### Your objective
Search the entries below for "constraints" and copy each matching line.

The data START

Computed properties of Cs3AsS3 (R3m)

Cs3AsS3 was modelled from Cs3PS3 (R3m; itself a constructed crystal) by replacing P by As.

The geometry is from r2SCAN (our DFT code, 500 eV cutoff) under symmetry constraints. Single-point runs followed with the hybrid HSE06 (VASP). Values from PBEsol (our DFT code) follow a separate relaxation.

Computing times, on virtual CPUs of a shared AMD EPYC server
Method | k-points | One run
r2SCAN (our DFT code) | 5×5×5 | 58 s on 1 CPU
PBEsol (our DFT code) | 5×5×5 | 36 s on 1 CPU
r2SCAN+D4 (our DFT code) | 5×5×5 | 36 s on 1 CPU
TASK (GPAW) | 5×5×5 | not given
HSE06 (VASP) | 3×3×3 | not given
One run is the wall time to compute the 7-atom cell from scratch, at fixed geometry with those k-points, plus any analysis of its bands, orbitals and charges, which differs between methods.

The formation energy's elemental references include the S8 molecule.

The crystal is trigonal (R3m). Its primitive cell in POSCAR format:
Cs3AsS3
1.0
3.1924 5.5293 2.3575
-6.3847 0 2.3575
3.1924 -5.5293 2.3575
As S Cs
1 3 3
Direct
0.3786 0.3786 0.3786
0.3961 0.3961 0.7203
0.3961 0.7203 0.3961
0.7203 0.3961 0.3961
0.8625 0.8625 0.2745
0.8625 0.2745 0.8625
0.2745 0.8625 0.8625

Band gap (eV): r2SCAN gives 2.57, HSE06 gives 3.16, PBEsol gives 2.11
Formation energy (eV/atom): r2SCAN gives −1.109, PBEsol gives −0.948
Volume per atom (Å³): r2SCAN gives 35.67, PBEsol gives 33.85
Mean static permittivity: r2SCAN gives 8.8, PBEsol gives 9.4
Bulk modulus (GPa): PBEsol gives 14
Harmonic-mean electron mass (m_e): r2SCAN gives 0.631, PBEsol gives 0.563

In r2SCAN the gap is indirect; the valence edge is mainly S p.

At 0 K, r2SCAN finds no imaginary vibration at the zone centre.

Monoclinic V2Mo2C3 from first principles

The starting structure is a calculated one from the Alexandria database (agm002202081).

The geometry is from r2SCAN (VASP, 520 eV cutoff) under symmetry constraints. Values from PBEsol (Quantum ESPRESSO) and the machine-learned potential PET-MAD-S 1.6 follow a separate relaxation.

Computing times, on virtual CPUs of a shared Intel Xeon server
Method | k-points | One run
r2SCAN (VASP) | 13×13×7 | not given
r2SCAN (GPAW) | 13×13×7 | 7.5 min on 8 CPUs
PBEsol (Quantum ESPRESSO) | 13×13×7 | not given
mBEEF (VASP) | 13×13×7 | not given
PET-MAD-S 1.6 | n/a | under 1 s on 1 CPU
One run is the wall time to compute the 7-atom cell from scratch, at fixed geometry with those k-points, plus any analysis of its bands, orbitals and charges, which differs between methods.

The formation energy's elemental references include diamond-cubic C. The density of states is a broadened average over interpolated bands, and can be 20% or more from the value at the Fermi level itself.

The crystal is monoclinic, C2/m (No. 12), with a = 9.765 Å, b = 2.976 Å, c = 5.179 Å, β = 99.1°. Its sites are C 2a (0, 0, 0), 4i (0.750, 0, 0.241); V 4i (0.372, 0, 0.111); Mo 4i (0.128, 0, 0.369).

Property | Method and value
Formation energy (eV/atom) | r2SCAN gives −0.400, PBEsol gives −0.394, PET-MAD-S 1.6 gives −0.404
Volume per atom (Å³) | r2SCAN gives 10.61, PBEsol gives 10.36, PET-MAD-S 1.6 gives 10.64
Bulk modulus (GPa) | PET-MAD-S 1.6 gives 238
Density of states at E_F (states/eV per atom) | r2SCAN gives 0.50, PBEsol gives 0.50

It has no band gap in r2SCAN, and the states at the Fermi level are mainly V d and Mo d.

At 0 K, PET-MAD-S 1.6 finds no imaginary vibration in a supercell of 56 atoms.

The data END

### Problem solution
The geometry is from r2SCAN (our DFT code, 500 eV cutoff) under symmetry constraints. Single-point runs followed with the hybrid HSE06 (VASP). Values from PBEsol (our DFT code) follow a separate relaxation.
The geometry is from r2SCAN (VASP, 520 eV cutoff) under symmetry constraints. Values from PBEsol (Quantum ESPRESSO) and the machine-learned potential PET-MAD-S 1.6 follow a separate relaxation.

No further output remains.